Session: 03-12-02: Testing and Characterization

Paper Number: 137928

137928 - Material Testing 2.0: Leveraging Full-Field Measurements for Next-Generation Mechanical Testing 

Digital image correlation (DIC) has recently seen a growing interest in both the research and industrial community thanks to the ability to measure rich, full-field kinematic fields with high confidence and minimal instrumentation. Here, an overview of industrial applications of DIC is presented, including the classical characterization of material samples, vibration tests and modal analysis, high strain-rate experiments, and tackling specimens with complicated geometries. More recently, these full-field measurements have been used to develop novel and innovative experimental techniques: first, designing and optimizing heterogeneous mechanical tests for inverse material parameter identification using the virtual fields method (VFM), thus reducing the necessary number of tests and specimens. Next, ranking the performance of constitutive models using the equilibrium gap indicator (EGI), which can be used to demonstrate the suitability of the chosen constitutive model in the VFM analysis using numerically-deformed images. Finally, levelling DIC and finite element (FE) data, which creates a one-to-one comparison between experimental DIC and numerical FE data, as well as producing full-field error maps. This approach results in a more quantitative model validation approach compared to the direct interpolation technique commonly used today. These inventive methods are reviewed in detail and highlight the need for a robust, integrated system to ensure that full-field measurements are leveraged to achieve quantitative and meaningful results.

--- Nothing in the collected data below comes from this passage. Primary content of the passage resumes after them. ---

Relaxed structures: WSeO6

In WSeO6, every W atom was replaced by Te or Re. Each began in the structure of WSeO6, and the atoms and the lattice relaxed within its symmetry.

WSeO6 (P6/mmm), unstable to distortion according to a learned potential, relaxed in PBEsol (SIESTA):
{"group": "P6/mmm", "cell": {"a": 7.285, "c": 7.531}, "sites": [["O", "6i", 0, 0.5, 0.2501], ["O", "6l", 0.2116, 0.4232, 0], ["O", "6m", 0.1951, 0.3902, 0.5], ["Se", "3g", 0, 0.5, 0.5], ["W", "3f", 0, 0.5, 0]]}

ReSeO6 (P6/mmm), unstable to distortion according to a learned potential, relaxed in PBEsol (SIESTA):
{"group": "P6/mmm", "cell": {"a": 7.264, "c": 7.712}, "sites": [["O", "6i", 0, 0.5, 0.2347], ["O", "6l", 0.2134, 0.4267, 0], ["O", "6m", 0.1977, 0.3953, 0.5], ["Re", "3f", 0, 0.5, 0], ["Se", "3g", 0, 0.5, 0.5]]}

TeSeO6 (P6/mmm), held on the lattice of WSeO6, relaxed in LDA (VASP):
{"group": "P6/mmm", "cell": {"a": 7.163, "c": 7.331}, "sites": [["O", "6i", 0, 0.5, 0.2578], ["O", "6l", 0.2, 0.3999, 0], ["O", "6m", 0.2003, 0.4006, 0.5], ["Se", "3g", 0, 0.5, 0.5], ["Te", "3f", 0, 0.5, 0]]}
Relaxed point defects in InGa2O3N (R3m)

Each is one defect in a periodic cell, named by the atoms that it adds and removes. Nearby atoms may have rearranged, and its site needn't be the most stable one. Unless it was free, the lattice is the bulk crystal's, which may come from another functional.

One O vacancy (Ga18In9N9O26, charge +2), loosely relaxed in r2SCAN:
62
Lattice="-4.9393 -8.5552 0 4.9393 -8.5552 0 1.6464 -4.7529 8.5884" pbc="T T T"
In -0.015 -5.712 0.027
In 0.116 -11.34 0.114
O -0.089 -13.287 0.999
O -1.673 -10.544 0.999
O -3.281 -7.599 1.017
O 3.285 -7.622 1.034
O 1.752 -4.693 0.987
O -0.021 -1.9 1.034
O 1.718 -10.415 1.144
O 0.005 -7.63 1.094
O -1.666 -4.736 1.095
Ga 1.682 -16.143 2.906
Ga 4.935 -10.488 2.92
Ga 3.266 -7.596 2.92
Ga -0.009 -13.316 3.017
Ga 3.295 -13.303 3.039
Ga -1.655 -10.464 3.018
Ga 0.007 -7.608 3.036
Ga 1.662 -4.747 3.021
Ga 1.676 -10.441 3.1
N 0.002 -17.111 3.315
N -1.643 -14.293 3.499
N 1.642 -14.285 3.489
N -3.319 -11.391 3.499
N -0.001 -11.411 3.456
N 3.344 -11.396 3.54
N -1.668 -8.55 3.488
N 1.682 -8.519 3.539
N 0.014 -5.698 3.463
Ga -0.001 -17.109 5.187
Ga -1.634 -14.28 5.524
Ga 1.631 -14.291 5.524
Ga -3.305 -11.383 5.524
Ga -0.004 -11.409 5.515
Ga 3.299 -11.39 5.546
O 1.641 -10.457 5.526
Ga -1.682 -8.551 5.524
Ga 1.663 -8.557 5.546
Ga -0.005 -5.705 5.501
O 0.003 -13.313 5.59
O 3.274 -13.313 5.594
O -1.65 -10.449 5.587
O -0.015 -7.615 5.602
O 1.651 -4.748 5.582
O 1.529 -16.227 5.774
O 4.939 -10.302 5.862
O 3.425 -7.679 5.861
O 1.661 -19.967 7.513
O 3.261 -17.091 7.543
O 1.648 -14.296 7.542
O 4.934 -14.259 7.5
O -1.645 -14.245 7.513
O 0.022 -11.393 7.509
O 3.251 -11.406 7.53
O 1.627 -8.591 7.53
In 0.012 -13.299 8.514
In 3.289 -13.317 8.529
In 4.937 -10.554 8.515
In -1.632 -10.45 8.517
In -0.01 -7.603 8.526
In 3.206 -7.558 8.519
In 1.641 -4.755 8.513

One O vacancy (Ga18In9N9O26, charge +1, atomic moments summing to 0.7 μB), loosely relaxed in r2SCAN:
62
Lattice="-4.9393 -8.5552 0 4.9393 -8.5552 0 1.6464 -4.7529 8.5884" pbc="T T T"
In 0.025 -11.392 0.045
In -0.01 -5.708 0.03
O -3.279 -7.597 1.025
O 3.287 -7.57 1.012
O 0.026 -1.923 1.012
O -0.017 -13.321 1.064
O -1.666 -10.464 1.065
O 1.674 -10.441 1.11
O -0.001 -7.627 1.098
O -1.666 -4.742 1.1
O 1.67 -4.74 1.076
Ga 1.68 -16.145 2.916
Ga 4.949 -10.495 2.901
Ga 3.266 -7.581 2.901
Ga -0.001 -13.317 3.029
Ga 3.294 -13.308 3.042
Ga -1.652 -10.457 3.03
Ga 0.003 -7.607 3.04
Ga 1.652 -4.752 3.043
Ga 1.664 -10.448 3.066
N -0.002 -17.114 3.313
N -1.642 -14.289 3.517
N 1.645 -14.288 3.507
N -3.315 -11.391 3.517
N -0.002 -11.411 3.478
N 3.339 -11.394 3.517

Relaxed structures from a DFT study of one H2 molecule in amorphous SiO2 with one OH group to six Si (modelled as Si36O75H6)

They can include metastable forms, forms that only their symmetry keeps from distorting, and reference structures, such as a clean host or a free molecule. Many lattices were held, and may come from another functional. Learned potentials proposed many of the starting structures, and made any amorphous part.

A cell of the film with one added H2 (8 H, 75 O and 36 Si atoms), relaxed in r2SCAN+rVV10:
119
Lattice="11.9688 -0.2539 -0.1469 -0.2523 11.9555 0.0988 -0.1467 0.0987 11.6706" pbc="T T T"
Si 11.305 1.595 -0.052
O 10.859 9.962 -0.032
O 3.479 0.843 0.064
O 7.781 3.166 0.081
O 5.174 3.304 0.319
Si 8.056 4.768 0.286
O 0.917 1.597 0.373
Si -0.001 4.666 0.359
Si 4.972 9.147 0.368
O 6.622 5.477 0.544
O 4.879 10.766 0.657
Si 5.146 4.844 0.834
O 10.576 1.166 1.322
O 8.84 8.834 1.293
O 9.051 5.107 1.524
O 5.421 8.385 1.708
O 11.605 4.31 1.797
H 1.628 7.409 2.04
H 5.623 0.05 2.238
H 1.928 6.744 2.197
H 6.161 8.675 2.26
O 4.783 4.88 2.382
Si 10.17 4.563 2.535
Si 10.854 0.184 2.579
O 5.443 0.937 2.583
O 9.495 10.981 2.668
O 0.086 11.691 2.727
Si 9.099 9.42 2.782
O 2.874 0.329 2.912
O 9.547 3.236 3.231
Si 4.147 1.143 3.533
H 10.295 7.635 3.556
O 10.253 8.605 3.559
O 7.669 9.412 3.583
Si 1.397 11.428 3.623
O 3.879 2.728 3.685
O 10.54 5.61 3.741
Si 4.586 4.194 3.824
O 1.745 9.829 3.815
O 10.682 1.027 3.982
Si 10.147 2.464 4.524
O 6.051 4.095 4.49
O 3.603 5.195 4.622
O 1.044 5.63 4.905
O 4.083 9.769 4.948
O 1.343 0.048 5.007
O 4.386 0.503 5.022
Si 11.465 5.1 5.009
O 11.27 3.478 5.131
Si 2.573 9.203 5.091
Si 7.56 10.042 5.096
H 9.221 11.634 5.141
O 6.316 11.055 5.195
O 2.631 7.61 5.274
H 6.217 3.775 5.389
Si 2.511 6.001 5.46
O 8.917 10.8 5.52
Si 4.769 11.064 5.637
O 9.061 2.183 5.698
O 7.364 8.83 6.142
O 10.971 5.94 6.296
O 1.909 9.873 6.442
Si 1.007 11.238 6.518
O 11.461 10.531 6.63
O 2.679 5.527 7.014
Si 8.613 2.853 7.116
O 7.013 3.134 7.086
O 8.483 6.666 7.098
O 4.53 10.911 7.229
O 9.366 4.238 7.336
Si 9.797 5.774 7.398
Si 8.167 8.222 7.396
O 1.77 0.33 7.534
O 1.918 3.032 7.473
O 4.495 3.634 7.557
O 9.6 8.929 7.606
Si 2.995 4.187 7.878
Si 10.535 10.189 7.898
O 5.566 1.222 8.015
O 11.638 1.554 8.043
Si 5.776 2.806 8.093
Si 1.297 1.728 8.203
H 2.285 9.135 8.3
O 9.662 11.48 8.309
O 9.014 1.915 8.371
Si 5.1 11.643 8.542
O 7.282 8.401 8.735
Si 10.282 0.988 8.758
O 10.406 6.169 8.834
O 6.484 10.919 8.964
O 11.535 9.856 9.122
O 2.682 9.202 9.178
O 2.893 4.476 9.462
O 6.143 3.217 9.607
O 1.876 1.727 9.702
Si 6.951 9.599 9.774
O 4.131 11.609 9.838
O 2.076 6.817 10.175
O 10.545 0.892 10.355
Si 9.963 6.334 10.373
Si 2.263 8.384 10.5
O 8.627 5.45 10.631
O 8.268 10.041 10.606
Si 2.567 5.405 10.743
O 9.643 7.859 10.724
O 5.837 9.044 10.788
Si 0.038 10.181 10.809
O 1.063 11.396 11.016
Si 1.847 0.943 11.111
O 0.837 8.831 11.141
O 5.989 1.119 11.241
Si 6.219 2.713 11.151
O 11.009 3.259 11.23
Si 4.669 0.166 11.257
O 11.192 5.867 11.299
Si 9.327 9.225 11.505
O 3.88 5.693 11.631
O 3.388 8.67 11.617
O 1.426 4.716 11.685

A cell of the film with one added H2 (8 H, 75 O and 36 Si atoms), relaxed in r2SCAN+rVV10:
119
Lattice="11.9688 -0.2539 -0.1469 -0.2523 11.9555 0.0988 -0.1467 0.0987 11.6706" pbc="T T T"
Si 11.298 1.597 -0.051
O 1.556 4.628 0.019
O 10.868 9.963 -0.037
O 3.474 0.846 0.066
O 7.769 3.172 0.081
O 5.163 3.302 0.331
Si 8.04 4.775 0.289
O 0.91 1.599 0.372
Si -0.018 4.67 0.361
Si 4.976 9.148 0.361
O 6.604 5.48 0.547
O 4.871 10.765 0.658
Si 5.131 4.843 0.843
O 10.572 1.167 1.325
O 8.852 8.831 1.293
O 9.034 5.109 1.529
O 5.434 8.38 1.695
O 11.592 4.316 1.801
H 6.173 8.672 2.247
H 5.642 0.063 2.256
O 4.775 4.881 2.394
Si 10.156 4.565 2.538
Si 10.853 0.187 2.582
O 5.446 0.95 2.589
O 9.5 10.98 2.667
O 0.087 11.7 2.732
Si 9.103 9.419 2.783
O 2.879 0.328 2.911
O 9.536 3.236 3.232
Si 4.147 1.145 3.538
H 10.288 7.632 3.565
O 10.251 8.602 3.567
O 7.671 9.413 3.58
Si 1.4 11.433 3.625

Presenting Author: Isabella Mendoza MatchID US

Presenting Author Biography: Isabella completed her PhD in Mechanical Engineering at Colorado School of Mines and her BS in Materials Science and Engineering at Drexel University. Her research heavily utilized 2D and 3D digital image correlation (DIC) to characterize the dynamic behavior of brittle materials, such as piezoelectric ceramics and fiber-reinforced polymer (FRP) laminates. Her PhD thesis focused on characterizing impact fatigue damage in carbon fiber-reinforced polymers for naval applications using inverse material identification techniques such as the virtual fields method (VFM) and equilibrium gap indicator (EGI). Currently, she serves as President of the US office of MatchID, a DIC system provider that focuses on enabling quantitative results interpretation with integrated error assessment, material identification, model validation and modal analysis.